Since the outset of this ministry we have been serious about community, so when we began to take in donations we did something new, something we had not done in the Episcopal Church. Rather than earmarking all our income for administrative expenses we set aside ten cents of every dollar towards a reserve fund for charity. Over these past ten months that fund has been utilized to help people who had nowhere else to look for help. Some of those that have benefited have been our neighbors, and others have been our members. The important thing is that our charity has enabled others to be charitable, for in having their needs met those who were the beneficiaries of our charity could again commit themselves to the consideration life’s purpose, the glorification of God and service to one’s fellow man. Elsewhere in the Society some of our members have been an example to the rest of us of what community means, as the Hendricks have taken into their home their ailing uncle, who has no one else to care for him. These sort of sacrifices, both individual and collective, are the sort of deeds that make Jesus’ words easy to believe and even easier to understand. To give to the Society should be your assertion that you value community and that you intend to build the community Jesus intends for each of us to enjoy.

 

God doesn’t want us to be consumers. He wants us to be builders. He wants us to erect communities wherein people are assured their needs will be met so they can devote themselves to His glorification. Erecting such communities is not easy. It requires we sacrifice our desires in order that others may have what they truly need. And it requires we trust that as we care for our fellow man so will we be cared for.
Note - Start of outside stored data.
DFT results

rhombohedral Sb2Se3 (R-3m), temperature: 300 by self-consistent phonons (a learned potential corrected by r2SCAN+D4, on DFT's structure as the potential relaxed it when warm) -> lowest static frequency in the superlattice at 300 K by SCPH in a potential corrected to r2SCAN 16 cm⁻¹, static frequency of the softest mode that doubles the cell at 300 K by SCPH in a potential corrected to r2SCAN 16 cm⁻¹, static frequency of the lowest optical mode at Γ at 300 K by SCPH in a potential corrected to r2SCAN 47 cm⁻¹, anharmonicity σ, with zero-point motion, at 300 K by SCPH in a potential corrected to r2SCAN 0.34, volume at 300 K by SCPH in a potential corrected to r2SCAN 27.88 Å³ per atom, vibrational free energy at 300 K by SCPH in a potential corrected to r2SCAN -58.0 meV per atom [expt.: Sb2Se3 (Pnma): volume 27.09 Å³/atom (diffraction)]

Computed values

Calculations on the (10-10) Pt5Al surface (No. 189) (16.6 Å slab) with WC yield a DOS within ~0.2 eV of EF of 1.040 states/eV per atom. Calculations on the (1 0 0) WTiSiGe3 surface (No. 5) (6.3 Å slab) with MGGAC yield a DOS within ~0.2 eV of EF of 0.562 states/eV per atom.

DFT results

orthorhombic AgBiHf₂O₆ in Pmc2₁, #26; r²SCAN; ΔEf -2.59 eV per atom
Li6PdBr8 in I4/mmm, no spin; r²SCAN; ΔEf -1.45 eV per atom
triclinic Cu₄Gd₄K₇Mo₈O₄₀ in P1, #1; r²SCAN; ΔEf -2.21 eV per atom
orthorhombic Cs₂H₅Rh in Fmm2, #42; r²SCAN; ΔEf -0.25 eV per atom
triclinic Co₂O₅V in P-1, #2; GGA-PBE; ΔEf -1.52 eV per atom
cubic Ga₈NbRe in Pm-3m, #221; r²SCAN; ΔEf -0.18 eV per atom
monoclinic BiK₂ScTe₄ in P2/m, #10; HSE; ΔEf -1.06 eV per atom
orthorhombic NNa₃O₃ in Amm2, #38; GGA-PBE; ΔEf -0.97 eV per atom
Q: What does BEEF-vdW, on RPBE's structures give for the (100) surface of ScCu3 (Pm-3m)?
A: The adsorption energy ΔE_S calculated with the BEEF-vdW functional is -3.89 eV.

Task: estimate the BEEF-vdW, on RPBE's structures result for Cu<sub>6</sub>Al<sub>5</sub>(111) (#65).
Answer: adsorption energy ΔE_S calculated with the BEEF-vdW functional -1.53 eV

Q: What does BEEF-vdW, on RPBE's structures give for Fe<sub>11</sub>Si<sub>5</sub>(100) (#221)?
A: The adsorption energy ΔE_S calculated with the BEEF-vdW functional is -2.82 eV.

Q: What does BEEF-vdW, on RPBE's structures give for Cu<sub>6</sub>ZnGa<sub>3</sub>(101) (#11) (remark: relaxed again to a volume 8% larger than its try's)?
A: The adsorption energy ΔE_S calculated with the BEEF-vdW functional is -0.85 eV.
HSE06 run on a-O₀.₆₆₆₇Zr₀.₃₃₃₃, Ba on the Zr site, mean over sites (remark: this method missed its lab check; a learned potential made the glass; only 3 of 6 sites gave a value) finished: vertical level above valence band (charge -2 to -1) = 0.22 eV, vertical level below conduction band (charge -2 to -1) = 5.07 eV
r2SCAN+rVV10 run on a-Zr₀.₉₄Hf₀.₀₆O₂ (remark: a learned potential made the glass) finished: mean Born charge (Hf) = 5.05 e, mean Born charge (O) = -2.60 e, mean Born charge (Zr) = 5.20 e
r2SCAN run on a-Zn₀.₇₉Hf₀.₂₁O₁.₂₁ (remark: a learned potential made the glass) finished: static dielectric constant = 14.838
r2SCAN+rVV10 run on amorphous Si66La34 oxynitride with 26% N (remark: a learned potential made the glass) finished: density = 4.166 g/cm³, Young's modulus = 95.710 GPa, mean coordination of the cations = 5.044, mean bond length = 2.080 Å, formation energy = -2.750 eV/atom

{"formula": "Ga4Ge3SiSe4", "sg": "P-3m1, #164", "xc": "r²SCAN+D4", "modulus of rigidity (G) [GPa]": 24, "Young's modulus of elasticity [GPa]": 59}
{"formula": "Fe6Si2B", "sg": "P-62m, #189", "xc": "r2SCAN", "crystal density [g/cm3]": 6.94, "decomposition energy (negative if stable) [meV/atom]": -21, "cohesive energy of the solid [eV per atom]": 5.10, "DOS at the Fermi level [per eV per atom]": 0.36}
{"formula": "NiPtS2Cl2", "sg": "P-3m1, #164", "case": "temperature: 300", "xc": "r²SCAN+rVV10", "remark": "without scattering by spins", "vdW-corrected r2SCAN phonon thermal conductivity κph in the direction of best heat conduction at 300 K [W/(m·K)]": 39.5, "average lattice thermal conductivity κL at 300 K without isotope scattering (Boltzmann transport equation, r2SCAN) [W/(m·K)]": 27.29, "κL along a at 300 K (BTE, r2SCAN) [W/(m·K)]": 39.51, "κ_lat,b (300 K, BTE, r2SCAN) [W/(m·K)]": 39.51, "phonon thermal conductivity along the c axis at 300 K from r2SCAN Boltzmann transport calculations [W/(m·K)]": 0.68}
{"formula": "tetrairon mononitride", "sg": "I4/mmm, #139", "xc": "r2SCAN", "maximum local moment m_max [Bohr magnetons]": 2.79, "saturation magnetic polarisation Js [T]": 2.38, "magnitude of the spin polarisation of the Fermi-level density of states [%]": 86, "E(lowest non-FM order) − E(FM) [meV per magnetic atom]": 253, "measured": "Fe4N (Pm-3m): ordered moment 2 μB (for Fe, face-centre site next to N, approximate); Fe4N (γ′, Pm-3m): saturation magnetisation 1.81 T"}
When an O atom (bonded to 1 In and 2 Ga; 2.48 Å from the defect) at interstitial H (charge -1; as H on metal; nearest metals Ga at 1.6 Å, Ga at 1.8 Å, Ga at 2.6 Å, Zn at 2.7 Å and Zn at 3.4 Å) in low-density a-InGaZnO4 (ρ = 5.24 g/cm³) is calculated with LAK on r2SCAN geometries (remark: such values missed their lab check; a learned potential made the glass; usually not the lowest form at this charge), the ¹⁷O quadrupolar coupling constant C_Q is 4.81 MHz.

Even as we reject the lie that life is about self-indulgence we must reject that lie’s counterpart, the lie that we cannot trust our loved ones to be generous to us in our time of need, so we better make sure we take care of ourselves. Both lies are equally pernicious, for the first tells us to ignore our obligations to God and second tells us to ignore God’s promises to us.

 

What we must understand in every moment of doubt, in every instance of temptation, is that even when our faith is weak, the faith of others is strong. God continues to act through others even during those times we refuse to let Him work through us. To build the community God desires us to have, to be saved from the evil of consumerism, we must be able to give away what is precious to us even as the world tells us to stow it away. There’s no other way to give others what they need. After all, we’ll never build a community by saving up for retirement. We can only build when we’re willing to let others consume what we’ve earned. So give generously and we can show the world how to build a community.

 

In the Name of the Father, the Son, and the Holy Ghost. Amen.